I found a condo to move into – by August 18 no less! Prayers and positive energy from friends and family must have paid off. Plus I knew the criteria I wanted, and Marilyn had previewed my list of 20 condos, and narrowed it down to 7 to view on Saturday. We went to one in Indian Bluffs first. I had walked by it with my friend Del a few weeks ago, and thought “I could live there.” However once inside I thought it was too beautiful and too pricey and too much for me. I didn’t think I needed all that. It was nice, but a bit over the top.
When we went to the other six condos however, I saw nothing I liked as well as that one. By the third viewing I was feeling quite depressed. They were too small, too dark, had too small galley kitchens, and the ones in the 55+ building were way too small. Besides the general atmosphere in that building was old — old people, old lifestyle, old-fashioned. I wasn’t ready for old. I thought, “What have I done by selling my house?… my house is light, roomy and airy.

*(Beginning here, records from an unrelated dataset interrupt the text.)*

# Output of a DFT surrogate for materials that may not exist (not simulated directly)

formula; space group; case; theory; result
Ni2Fe11(010) surface; Cmc21, #36; -; ML-r2SCAN meta-GGA; r²SCAN adsorption energy of Cl -1.86 eV
Y2Ti4O11(10-1) surface; C2/c, #15; -; an ML model of the study of adsorption in HSE06 (starting from r2SCAN's structures); F adsorption energy (HSE06) 1.37 eV
LaY5N6(20-1) surface; C2/m, #12; -; ML-RPBE; DFT (RPBE) adsorption energy for H* -0.28 eV
Nb2Fe10Co4P9(131) surface; C222, #21; -; ML-RPBE; DFT (RPBE) adsorption energy for H* -0.65 eV
ZrPtPd2; Cmcm; (001) surface; ML-RPBE; E_ads of CO (RPBE) -1.16 eV
CaCo5Zn7(001) surface; Imm2, #44; -; ML-RPBE; E_ads of CO (RPBE) -1.22 eV
Ti5NiAs3; P63/mcm; (11-22) surface; an ML model of the study of adsorption in HSE06+D4 (starting from r2SCAN's structures); ΔE_ads(H2O) at the HSE06-D4 level -1.24 eV
CrNb2O6(10-10) surface; P321, #150; -; ML-RPBE; E_ads of CO (RPBE) -0.76 eV
Mg2Al8Cr6Ni3(001) surface; P-1, #2; -; ML-RPBE; DFT (RPBE) adsorption energy for O* -1.42 eV
ordered Ga0.25Al0.75As(11-20) surface; R3m, #160; -; ML-BEEF-vdW, on RPBE's structures; O adsorption energy (BEEF-vdW) 0.06 eV
Hf3CN2; P-3m1; (10-12) surface; an ML model of the study of adsorption in HSE06+D4 (starting from r2SCAN's structures); adsorption energy of hydrogen from HSE06 with the D4 dispersion correction -0.47 eV
Zr2CuGe4; Cmcm; (001) surface; an ML model of the study of adsorption in HSE06+D4 (starting from r2SCAN's structures); adsorption energy of hydrogen from HSE06 with the D4 dispersion correction -0.37 eV
ZrMoGa3(201) surface; Cmmm, #65; -; ML-RPBE; E_ads of OOH (RPBE) 2.46 eV
Mn2Cd3Fe10Co(001) surface; I4/m, #87; -; ML-RPBE; DFT (RPBE) adsorption energy for O* -0.24 eV
O4LaC2(130) surface; Cmcm, #63; -; ML-r2SCAN meta-GGA; r²SCAN adsorption energy of O 1.73 eV
CuIn2WO4(11-23) surface; R3, #146; -; an ML model of the study of adsorption in HSE06 (starting from r2SCAN's structures); N adsorption energy (HSE06) 0.34 eV
Sr2FeCoGe4(110) surface; C2/m, #12; -; an ML model of the study of adsorption in HSE06+D4 (starting from r2SCAN's structures); adsorption energy of chlorine from HSE06 with the D4 dispersion correction -2.23 eV
Ni6In7Zn7; R3m; (10-11) surface; ML-RPBE; DFT (RPBE) adsorption energy for H* -0.18 eV
MgMnGaRu(0001) surface; P63/mmc, #194; -; an ML model of the study of adsorption in HSE06 (starting from r2SCAN's structures); H adsorption energy (HSE06) -0.58 eV
La2Pt6SnB(0001) surface; R-3m, #166; -; an ML model of the study of adsorption in HSE06 (starting from r2SCAN's structures); N adsorption energy (HSE06) 0.38 eV
Zr8FeGa2(201) surface; C2/m, #12; -; an ML model of the study of adsorption in HSE06+D4 (starting from r2SCAN's structures); adsorption energy of sulfur from HSE06 with the D4 dispersion correction -3.88 eV
ordered Sr1.8Ca1.2AgPt8(001) surface; I212121, #24; -; an ML model of the study of adsorption in HSE06+D4 (starting from r2SCAN+rVV10's structures); ΔE_ads(CO) at the HSE06-D4 level -2.19 eV
AlVO4(211) surface; I-4, #82; -; an ML model of the study of adsorption in HSE06 (starting from r2SCAN's structures); energy of adsorption of HCOO from the Heyd–Scuseria–Ernzerhof (HSE06) functional -0.64 eV
Fe4Si2Mo2Ir10C(111) surface; Pm, #6; -; ML-RPBE; DFT (RPBE) adsorption energy for S* -1.99 eV
NiPdAl2(110) surface; Pmc21, #26; -; ML-r2SCAN meta-GGA; r²SCAN adsorption energy of NH3 -0.90 eV
OSb3S6(110) surface; Cmc21, #36; -; ML-RPBE; DFT (RPBE) adsorption energy for H* -0.25 eV
Mg5In(0001) surface; R32, #155; -; an ML model of the study of adsorption in HSE06 (starting from r2SCAN's structures); energy of adsorption of CO from the Heyd–Scuseria–Ernzerhof (HSE06) functional -0.43 eV
Mg3MnN(111) surface; Pm-3m, #221; -; ML-RPBE; E_ads of CO (RPBE) -1.06 eV
LaYW2N6(010) surface; Pc, #7; -; an ML model of the study of adsorption in HSE06+D4 (starting from r2SCAN+rVV10's structures); adsorption energy of sulfur from HSE06 with the D4 dispersion correction -1.06 eV
MgPt2Si(201) surface; Pnma, #62; -; ML-r2SCAN meta-GGA; r²SCAN adsorption energy of O -0.69 eV
In5O4(110) surface; I4/m, #87; -; an ML model of the study of adsorption in HSE06 (starting from r2SCAN's structures); N adsorption energy (HSE06) 1.48 eV
MgV3N4(110) surface; Pm-3m, #221; -; an ML model of the study of adsorption in HSE06 (starting from r2SCAN's structures); energy of adsorption of CO from the Heyd–Scuseria–Ernzerhof (HSE06) functional -1.11 eV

I have everything I need there. I am happy there. What was I thinking?” Marilyn noticed my demeanor and asked me how I was doing. I told her my thoughts. She threatened to kill me there on the spot. However, I asked to return to the condo in Indian Bluffs for a second look.

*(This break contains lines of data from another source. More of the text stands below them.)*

Learned estimates of DFT results for possibly hypothetical materials

[ML-r2SCAN with HSE06 band edges] monoclinic La3Y2Nb5O20 in C2/c, #15, La_i center (remark: further charges may be stable): transition level above valence band (+1/0) = 4.15 eV
[ML-DFT-HSE06] tetragonal MgHgGe2P4 in I-4, #82, vanadium substituting for magnesium (remark: further charges may be stable): transition level above valence band (+1/0) = 0.84 eV
[ML-DFT-HSE06] Ca3AlP3 in Pnma, P on Al's site (remark: further charges may be stable): transition level above valence band (+1/0) = 0.76 eV
[ML-DFT-HSE06] triclinic Hf7ZrO16 in P-1, #2, Nb_Hf center (remark: further charges may be stable): transition level above valence band (+1/0) = 3.58 eV
[ML-DFT-HSE06] orthorhombic Mg3Be4HgSe8 in Pmn21, #31, Be_Se center (remark: further charges may be stable): transition level above valence band (+1/0) = 1.81 eV
[ML-DFT-HSE06] monoclinic PdSeO4 (palladium selenate) in C2/c, #15, N_O center (remark: further charges may be stable): transition level above valence band (+1/0) = 0.60 eV
[ML-DD-RSH-CAM] monoclinic Cs2PbSn in C2/c, #15, H_i center (remark: further charges may be stable): transition level above valence band (+1/0) = 0.79 eV
[ML-r2SCAN+rVV10 with HSE06 band edges] monoclinic Sr2AlGeP in P21/m, #11, N_Ge center (remark: further charges may be stable): transition level above valence band (+1/0) = 0.45 eV
[ML-DD-RSH-CAM] NaMg3SbO6 in C2, O vacancy (remark: further charges may be stable): transition level above valence band (+1/0) = 4.20 eV
[ML-DFT-HSE06] V2O5 in Cc, F on O's site (remark: further charges may be stable): transition level above valence band (+1/0) = 2.29 eV
[ML-DFT-HSE06] orthorhombic BiInO3 (bismuth indate) in Pna21, #33, F_O center (remark: further charges may be stable): transition level above valence band (+1/0) = 3.41 eV
[ML-DFT-HSE06] rhombohedral KLaTe2 in R-3m, #166, Br_Te center (remark: further charges may be stable): transition level above valence band (+1/0) = 2.17 eV
[ML-r2SCAN with HSE06 band edges] orthorhombic LiNa2BO3 in Pmmn, #59, Na_i center (remark: further charges may be stable): transition level above valence band (+1/0) = 5.12 eV
[ML-r2SCAN+rVV10 with HSE06 band edges] tetragonal Mg2SnSe4 in I-4, #82, V_Se center (remark: further charges may be stable): transition level above valence band (+1/0) = 0.65 eV
[ML-DFT-HSE06] tetragonal HgZnS2 in P-4m2, #115, La_Hg center (remark: further charges may be stable): transition level above valence band (+1/0) = 1.54 eV
[ML-r2SCAN with HSE06 band edges] orthorhombic PtO2 (platinum dioxide) in Pnnm, #58, Cu_i center (remark: further charges may be stable): transition level above valence band (+1/0) = 1.90 eV
[ML-r2SCAN with HSE06 band edges] Mg2Ni3O8 in C2/m, N on O's site (remark: further charges may be stable): transition level above valence band (+1/0) = 0.90 eV
[ML-r2SCAN with HSE06 band edges] orthorhombic Ca2BiVO6 in Cmc21, #36, Vac_Bi center (remark: further charges may be stable): transition level above valence band (+1/0) = 1.10 eV
[ML-r2SCAN with HSE06 band edges] rhombohedral RhF3 (rhodium trifluoride) in R-3c, #167, Li_i center (remark: further charges may be stable): transition level above valence band (+1/0) = 2.46 eV
[ML-DFT-HSE06] rhombohedral InAlP2 in R3m, #160, Al_i center (remark: further charges may be stable): transition level above valence band (+1/0) = 2.08 eV
[ML-DFT-HSE06] Bi2O3 in P-421c, Cl on O's site (remark: further charges may be stable): transition level above valence band (+1/0) = 2.62 eV
[ML-DFT-HSE06] orthorhombic InNbO4 (indium niobate) in Cmcm, #63, H_i center (remark: further charges may be stable): transition level above valence band (+1/0) = 4.19 eV
[ML-DFT-HSE06] orthorhombic CdGaON in Pca21, #29, H_i center (remark: further charges may be stable): transition level above valence band (+1/0) = 1.65 eV
[ML-r2SCAN with HSE06 band edges] hexagonal Th2N2Se in P63/mmc, #194, Se_N center (remark: further charges may be stable): transition level above valence band (+1/0) = 2.10 eV
[ML-DFT-HSE06] tetragonal Co2TiO4 (cobalt orthotitanate) in P4122, #91, vanadium substituting for cobalt (remark: further charges may be stable): transition level above valence band (+1/0) = 2.43 eV
[ML-DFT-HSE06] orthorhombic ruthenium sesquisilicide, Ta_Si center (remark: further charges may be stable): transition level above valence band (+1/0) = 0.86 eV
[ML-r2SCAN with HSE06 band edges] orthorhombic Na2PdO2 in Immm, #71, Na_i center (remark: further charges may be stable): transition level above valence band (+1/0) = 2.29 eV
[ML-r2SCAN+rVV10 with HSE06 band edges] orthorhombic Hg3CdS4 in Pmn21, #31, Li_i center (remark: further charges may be stable): transition level above valence band (+1/0) = 0.85 eV
[ML-r2SCAN with HSE06 band edges] orthorhombic Ti3GeO8 in C222, #21, F_O center (remark: further charges may be stable): transition level above valence band (+1/0) = 3.74 eV
[ML-r2SCAN with HSE06 band edges] rhombohedral AuOBr in R-3, #148, Br_O center (remark: further charges may be stable): transition level above valence band (+1/0) = 1.56 eV
[ML-r2SCAN with HSE06 band edges] Ga3O3(PO4) in R3m, Ca on O's site (remark: further charges may be stable): transition level above valence band (+1/0) = 4.48 eV
[ML-r2SCAN+rVV10 with HSE06 band edges] monoclinic KBi2S3Cl in P21/m, #11, Ba_K center (remark: further charges may be stable): transition level above valence band (+1/0) = 1.99 eV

We went back, and the owner left with her Kindle under her arm. We looked again. I told Marilyn I would think it over. Marilyn drove me home. I was exhausted. This whole process has been exhausting. I laid down on my bed, and my cat Mystic came and curled up beside me. I slept for twenty minutes then got up. I thought. I phoned my son and daughter-in-law in Kelowna. They advised me, and I thought some more. I phoned my daughter in Prince George. No answer so I left a message. I phoned my friend Diana in Victoria and told her about the condo. She listened, and said it seemed a good deal. Why didn’t I want it? I had to admit that I thought the condo was too nice for me. For most of my adult life I have been too broke to afford the best. I have settled for second best and good enough. I have made do. I have been resourceful. I work hard… always have. I have managed my money frugally and I hate to spend it. I don’t like to owe money and one good thing about selling my house is I can pay the bills that have accumulated this past year. My Visa bill is uncomfortably high (for me) and I want to pay it off. With the sale of my house I can do that, plus pay my bills, realtor, lawyer, mover, Big Steel Box, dentist, and miscellaneous. I won’t have as much money left over as I would if I bought one of the other condos. However, I don’t want to live in any of the other condos I saw. The only condo where I would be happy for a long time is the one in Indian Bluffs.

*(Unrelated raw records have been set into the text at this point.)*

Values estimated by a neural network for real and hypothetical materials (not simulated directly).

| formula | space group | system | functional | remark | result |
|---|---|---|---|---|---|
| P-6m2 MoP(0001) on P63/mmc SrCuAs(11-20) | - | - | ML-r²SCAN+rVV10 with HSE06 band edges | this method failed a lab check | Schottky barrier Φ_n 0.39 eV |
| rhombohedral TlIn3(BO3)4 | R-3 | - | ML-r²SCAN+rVV10 | - | modulus of rigidity (G) 68 GPa |
| triclinic MgGe2O5 | P-1 | point defect N_O | ML-HSE06 | further charges may be stable | transition level ε(+/0) measured from the VBM 1.70 eV |
| Ce2O(AsO4)2 | Cmce | - | ML-HSE06 | - | estimated band gap 3.84 eV |
| a-Si0.8La0.2O1.222N0.452 | - | - | ML-HSE06 | a learned potential made the glass | estimated E_g (with band tails) 4.55 eV |
| tetragonal Sn (tin) | I41/amd | dilute Ti solute | ML-r²SCAN | - | enthalpy of solution from the pure element 0.63 eV |
| interface of In0.0625Ga0.9375As with AlAs0.8125P0.1875, strained to InP (001) | - | - | ML-HSE06+SOC | this method failed a lab check | CBM of AlAs0.8125P0.1875 relative to In0.0625Ga0.9375As 0.35 eV |
| ReO3-type scandium fluoride | - | point defect Mn_Sc | ML-HSE06 | further charges may be stable | transition level ε(+/0) measured from the VBM 2.83 eV |
| Ca3TeSO | C2 | at 300 K | ML-r²SCAN+rVV10 | - | lattice thermal conductivity κ_l in the absence of isotopic disorder 2.67 W m-1 K-1 |
| a-(HfO2)0.833(Al2O3)0.111(ZrO2)0.056 | - | - | ML-r²SCAN | a learned potential made the glass | zero-frequency dielectric constant 17.6 |
| LaPd2SnSb | P21/m | - | ML-r²SCAN | - | Drude plasma frequency 4.32 eV |
| rhombohedral LiSrPbReO6 | R3 | - | ML-r²SCAN | without LO-TO splitting | highest phonon wavenumber at q = 0 (without LO–TO splitting) 849 cm^-1 |
| a-(SiO2)0.837(La2O3)0.14(B2O3)0.023 | - | - | ML-r²SCAN with HSE06's shift | a learned potential made the glass; this method failed a lab check | estimated Tauc band gap 6.56 eV |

I had thought I might go to Calgary FolkFest. kd lang was closing the evening stage, and I wanted to see her. However I had no energy. Deciding about a condo was a priority. I looked up a few more condos on realtor.ca, and queried Marilyn about them. She responded by sending me their links and details and most of them were beyond my price range. I prayed and waited for my thoughts to gel. Marilyn said the realtor for that condo was having an Open House the next day. If I wanted it, I had the power to put an offer on it now. That cinched it for me. The condo is so lovely that it would get a buyer at the Open House. So I decided to put an offer. It was higher than the price my son suggested, but it was still affordable for me. It is a beautiful condo – and fits all my criteria.
So Marilyn phoned the realtor, and after some dickering back and forth on the price, we have a deal. The amazing part of this all is that they are OK with a possession date of August 18, the day before my buyers take possession here. Marilyn arrived an hour later with the condo documents. The only condition on the sale is my approval of the condo documents. It took me all yesterday to read them, and today I’ve delivered them to a condo document expert for review.
So I have a place to move into. Last night when I wrote in my journal, it was one of gratitude. When I went to church on Sunday it was to give thanks to the powers -that -be that guided Marilyn and I in the search. I showed my friends the listing description and photos, and felt as high as a kite. I did Tai Chi Sunday morning and felt more grounded and connected than I have for months. I didn’t realize how ungrounded I was during the whole house-selling process. Now that I know where I will be living, I can relax and just be.
I have some work to do here of course. Like more cleaning, packing, recycling, and throwing out. I have to get more estimates from movers. Yesterday evening I trimmed back the flowers in the bed by the garage, cleaning up the straggly stems and deadheading the peonies. I watched TV for a while, trying to calm down and just ‘be’ for a little while before bed. I slept well.
So, Spirit, thank you for seeing me through this process. Stay with me as I continue the preparations. Remind me when I need to speed up the steps. Support me when I get tired. Nudge me when I need to ask a friend for help. Help me say Thank you to my friends who help. Thank you for being with me — now and forever. Thank you for accepting my “not good enough” attitude, and telling me to phone Diana. My daughter also said, “Mom! Of course you deserve to have somewhere nice to live!” I am blessed. May many more blessings follow.